Speaking of click-bait, “Our Faggoty Queers”?? Obviously I clicked, but then I always click on BTB.

Hunter

June 7th, 2016

The idea of “us” vs. “them” seems to be deeply ingrained in the human — maybe even vertebrate — psyche: think about territorialism in animals, especially social animals, things such as howler monkeys or gibbons vocalizing to warn other troops away from their territory, or even tigers scent-marking their territory boundaries. When you get to something as complex as human beings, it gets that much more complicated. I think it’s a very deep, almost primal impulse that sees “other” as a threat.

I remember an incident a number of years ago in western North Carolina, where my mother’s family is centered, in which a man approached my sister, who was sitting off the side of the road painting a landscape. I saw them talking and the body language was all wrong, so I hurried back to where they were. He was asking her who she was and where she was from, and when I mentioned my grandfather’s name, you could see the man’s whole demeanor change: we were a known quantity and no longer “outsiders.”
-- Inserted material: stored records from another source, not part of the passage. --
* HgZn<sub>2</sub>S<sub>2</sub>Te (P3m1): Stillinger-Weber (force field) c<sub>44</sub> 21.85 GPa, VRH Poisson's ratio 0.360, longitudinal sound speed in the polycrystalline material 4.621 km s⁻¹, transverse acoustic velocity v<sub>T</sub> in polycrystalline form 2.160 km s⁻¹, θ<sub>D</sub>^el 250.6 K
* AgIn2AsS2 (I-4m2): DFT-PBEsol c<sub>44</sub> 22.74 GPa, VRH Poisson's ratio 0.361, longitudinal sound speed in the polycrystalline material 4.023 km s⁻¹, transverse acoustic velocity v<sub>T</sub> in polycrystalline form 1.875 km s⁻¹, θ<sub>D</sub>^el 214.2 K
* CrMnPt<sub>4</sub>Al<sub>2</sub> (P4/mmm): SevenNet-l3i5 (machine-learned potential) (remark: not the ground state) c<sub>44</sub> 67.96 GPa, VRH Poisson's ratio 0.391, longitudinal sound speed in the polycrystalline material 4.306 km s⁻¹, transverse acoustic velocity v<sub>T</sub> in polycrystalline form 1.823 km s⁻¹, θ<sub>D</sub>^el 250.6 K
* Rh<sub>3</sub>Ni<sub>3</sub>Ag<sub>2</sub>Al<sub>8</sub> (P4/mmm), on the lattice of Rh3Ni3Cu2Al8: PET-OMat-S (machine-learned potential) c<sub>44</sub> 117.0 GPa, VRH Poisson's ratio 0.344, longitudinal sound speed in the polycrystalline material 6.270 km s⁻¹, transverse acoustic velocity v<sub>T</sub> in polycrystalline form 3.056 km s⁻¹, θ<sub>D</sub>^el 435.4 K
* LaLuN<sub>2</sub> (P4/mmm): PET-OMat-S (machine-learned potential) c<sub>44</sub> 95.46 GPa, VRH Poisson's ratio 0.230, longitudinal sound speed in the polycrystalline material 5.442 km s⁻¹, transverse acoustic velocity v<sub>T</sub> in polycrystalline form 3.223 km s⁻¹, θ<sub>D</sub>^el 420.0 K
* TaAu<sub>2</sub>Cu (P4/mmm): EAM (force field) (remark: doubtful: it relaxed to a cell whose proportions differ from the given one's by over 8%) c<sub>44</sub> 61.31 GPa, VRH Poisson's ratio 0.421, longitudinal sound speed in the polycrystalline material 3.054 km s⁻¹, transverse acoustic velocity v<sub>T</sub> in polycrystalline form 1.127 km s⁻¹, θ<sub>D</sub>^el 149.8 K
* HfFeSb (P6<sub>3</sub>mc): SevenNet-0 (machine-learned potential) c<sub>44</sub> 39.82 GPa, VRH Poisson's ratio 0.379, longitudinal sound speed in the polycrystalline material 4.021 km s⁻¹, transverse acoustic velocity v<sub>T</sub> in polycrystalline form 1.774 km s⁻¹, θ<sub>D</sub>^el 226.8 K
* CoPt<sub>3</sub>Al<sub>12</sub> (P4/mmm): EAM (force field) c<sub>44</sub> 60.12 GPa, VRH Poisson's ratio 0.339, longitudinal sound speed in the polycrystalline material 5.504 km s⁻¹, transverse acoustic velocity v<sub>T</sub> in polycrystalline form 2.717 km s⁻¹, θ<sub>D</sub>^el 365.9 K
* ordered Cs<sub>1.5</sub>Rb<sub>0.5</sub>S (P-4m2): SevenNet-l3i5 (machine-learned potential) c<sub>44</sub> 2.78 GPa, VRH Poisson's ratio 0.339, longitudinal sound speed in the polycrystalline material 2.391 km s⁻¹, transverse acoustic velocity v<sub>T</sub> in polycrystalline form 1.181 km s⁻¹, θ<sub>D</sub>^el 110.6 K
* ordered Hg<sub>0.6</sub>Zn<sub>0.4</sub>S (I-4m2): Stillinger-Weber (force field) c<sub>44</sub> 20.00 GPa, VRH Poisson's ratio 0.369, longitudinal sound speed in the polycrystalline material 4.019 km s⁻¹, transverse acoustic velocity v<sub>T</sub> in polycrystalline form 1.831 km s⁻¹, θ<sub>D</sub>^el 216.5 K
* VTaGe (I4/mmm): DFT (r2SCAN) (remark: doubtful: the cell is unstable against strain in DFT) c<sub>44</sub> 33.84 GPa, VRH Poisson's ratio 0.402
* MgHfBi (P4/nmm): PET-OMat-S (machine-learned potential) c<sub>44</sub> 16.12 GPa, VRH Poisson's ratio 0.332, longitudinal sound speed in the polycrystalline material 3.129 km s⁻¹, transverse acoustic velocity v<sub>T</sub> in polycrystalline form 1.570 km s⁻¹, θ<sub>D</sub>^el 180.4 K
* Co9ZnGa2 (P4/mmm): PET-OMat-S (machine-learned potential) c<sub>44</sub> 81.61 GPa, VRH Poisson's ratio 0.366, longitudinal sound speed in the polycrystalline material 5.240 km s⁻¹, transverse acoustic velocity v<sub>T</sub> in polycrystalline form 2.405 km s⁻¹, θ<sub>D</sub>^el 356.6 K
* Co<sub>2</sub>FeB<sub>2</sub> (P4/mbm): SevenNet-0 (machine-learned potential) c<sub>44</sub> 126.8 GPa, VRH Poisson's ratio 0.369, longitudinal sound speed in the polycrystalline material 6.988 km s⁻¹, transverse acoustic velocity v<sub>T</sub> in polycrystalline form 3.179 km s⁻¹, θ<sub>D</sub>^el 521.7 K
* VPd<sub>5</sub>As (P4/mmm): PET-OMat-S (machine-learned potential) c<sub>44</sub> 70.22 GPa, VRH Poisson's ratio 0.350, longitudinal sound speed in the polycrystalline material 4.707 km s⁻¹, transverse acoustic velocity v<sub>T</sub> in polycrystalline form 2.261 km s⁻¹, θ<sub>D</sub>^el 301.5 K
* K3RbMgP2 (R3m): PET-MAD-S 1.6 (machine-learned potential) c<sub>44</sub> 3.98 GPa, VRH Poisson's ratio 0.330, longitudinal sound speed in the polycrystalline material 3.716 km s⁻¹, transverse acoustic velocity v<sub>T</sub> in polycrystalline form 1.870 km s⁻¹, θ<sub>D</sub>^el 186.1 K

Now translate that reaction to our very complex, multivalent society in which there are all sorts of groups, racial, ethnic, religious, occupational, what have you, any of which can (and do) become “other.” (Especially if some politician sees an advantage in it.)

Sam

June 8th, 2016

Appealing to clannish loyalties doesn’t sound to me like a very sound strategy to address anti-LGBT violence. ”

Translation: “I, Jim Burroway, don’t know the first thing about preventing or redressing violence of any kind. I have no expertise in this area. Nor do I know the first thing about Mongolia. I couldn’t even tell you the difference between inner and outer Mongolia. I couldn’t distinguish a yurt from yogurt. But that won’t stop me from holding court on what is and is not a “sound strategy.” Because I, Jim Burroway, am an LGBTQIIAPSGLNGC2S+ social justice warrior and therefore every twitch of my gut represents wisdom and righteousness.”

Jim Burroway

June 8th, 2016

Sam, if you intended to make some kind of a point somewhere in that non-sensical stream of non-sequiturs, you failed to make it. Aside from some kind of animus you seem to have toward me personally, anyway. Whatever.

I hope that whatever it was that you felt you had to get off of your chest somehow allowed you get through the rest of your day in relative peace. And if so, I’m glad to be of service.